Comparative Classrooms: Teaching to Transgress
By Valerie Fendt
Comparative Classrooms: Teaching to Transgress is the exhibit project that resulted from interviews with people whose life’s work is dedicated to extending educational opportunities to justice-involved communities. The connections between incarceration and under-education are striking, as are the reduced rates of recidivism for those who participate in educational programming either within correctional facilities or when they are released. These narrators recount their own educational and carceral experiences, drawing connecting lines between educational justice, criminal justice, and racial justice. If we are committed to changing policies that result in mass incarceration, we must be willing to engage in difficult questions. What is the point of incarceration? Who is redemption for? If we send people away for years, creating a hole where their heart used to be, how would we like them to fill that hole: with anger and rage? Or with theories that connect them to the rest of humanity?
While working in the technically and physically demanding professions of bicycle messenger, theatrical stagehand, and bookbinder/conservation technician, Valerie Fendt fed her intellectual hunger through literature, film, the study of liberation struggles, and the camaraderie of fellow artists/activists. Since coming to Columbia University, she has been delighted to discover that she could not only build on this non-traditional educational background but also thrive in the academy as a passionate student of history, culture and politics.
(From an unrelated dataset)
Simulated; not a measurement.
{"formula": "Ti2Ge", "space_group": "P6_3/mmc", "property": "orbital make-up of the electronic states", "method": {"name": "r²SCAN, with Löwdin's projections of the states", "program": "our DFT code", "known_error": "In our tests on 61 crystals, our DFT code and VASP agreed within 0.05 eV on a centre and 1 point on a share nine times in ten, but another choice of orbitals often changes a share by 10 to 60% of itself, and typically moves a centre by 0.1 eV, or by 0.3 for an early metal's d and 0.7 for a metal's p."}, "notes": ["Our DFT code projects the states on free atoms' orbitals, made orthogonal by Löwdin's method, and our own script averages over energy, so counts and shares are approximate.", "A shell's centre is the mean energy of the middle 80% of its filled states, over all its element's atoms, and its marks are the means around their 10% and 90% points. Its count includes its share of the bonds, so a formally empty shell has one too.", "Energies are from the Fermi level, and states are counted down to −17 eV. A shell may have gaps between its marks, so its centre is a mean and needn't be a level. Weight in a distant band can pull a mark far out, and the centre too.", "Densities of states are of both spins, and are converged to about 5%, except beside narrow peaks and in dips. Those at the Fermi level are averaged over about 0.1 eV, so beside a steep edge they take in its tail.", "The rest of the states lies in shells that aren't named, such as most elements' outer s, or in no orbital, as between the atoms. Most metals' empty p shells aren't projected on, so their neighbours' counts and shares take in part of that weight."], "caution": "The crystal's structure or ground state is in some doubt; see the notes after the results.", "structure": {"cell": {"a": 4.496, "c": 5.355}, "sites": [["Ti", "2a", 0, 0, 0], ["Ti", "2c", "1/3", "2/3", 0.25], ["Ge", "2d", "1/3", "2/3", 0.75]], "relaxed_in": "r²SCAN", "starting_structure": "a calculated one from the Alexandria database"}, "values": {"filled_shells": {"Ti 3d": {"electrons_per_atom": 3.0, "centre_eV": -1.59, "lower_mark_eV": -4.6, "upper_mark_eV": -0.4}, "Ge 4s": {"electrons_per_atom": 1.4, "centre_eV": -9.42, "lower_mark_eV": -10.3, "upper_mark_eV": -7.4}, "Ge 4p": {"electrons_per_atom": 3.2, "centre_eV": -3.39, "lower_mark_eV": -5.1, "upper_mark_eV": -1.9}}, "states_at_the_fermi_level_per_eV_per_atom": 0.084, "mean_states_per_eV_per_atom_in_ranges_from_the_fermi_level": {"−1.5 to 0 eV": 0.87, "−0.3 to 0 eV": 0.46, "0 to 0.3 eV": 0.22, "0 to 1.5 eV": 0.91}, "shares_at_the_fermi_level_percent": {"Ti 3d": 86, "Ge 4p": 4, "Ge 4s": 1, "the rest": 9}, "states_at_the_fermi_level_per_eV_per_atom_of_its_element": {"Ti 3d": 0.11, "Ge 4s": 0.003, "Ge 4p": 0.011}}, "ground_state": {"method": "r²SCAN", "program": "our DFT code", "energy_above_hull_meV_per_atom": 63, "magnetic_order": "antiferromagnetic"}, "notes_on_the_results": {"notes": ["Within 1.5 eV of the Fermi level the density of states, per eV and atom and averaged over about 0.1 eV, is highest (1.33) at −0.70 eV. It stays above half of that from −1.23 to −0.23 eV. Within 1.5 eV of the Fermi level it is lowest (0.059) at +0.05 eV.", "The remaining notes are on the crystal's structure and ground state.", "The crystal lies 63 meV per atom above another structure of this formula, one from Alexandria in space group P-62m.", "Only some starts reach its moments, and DFT often gives such a metal moments that the real one lacks, so this one's may not be real."]}, "run_times": {"this_property": ["Our DFT code, r²SCAN single point with density of states (12 atoms, 324 k-points, 1,734-point k-mesh for the density of states, spin-polarised): 37 s on 16 vCPUs (AMD EPYC)."]}}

She graduated summa cum laude in 2017 with departmental honors for her History thesis, “Paradigm Shift: The Standing Rock Sioux and the Struggle of Our Time.”
With the strong belief that creating space for and seeking out marginalized voices helps to facilitate freedom for everyone and enriches the whole of society, Valerie is thrilled to join the Oral History graduate program. She looks forward to developing the skills necessary to gather and present those voices in a way that broadens our collective sense of history and invites new meaning into the public conversation.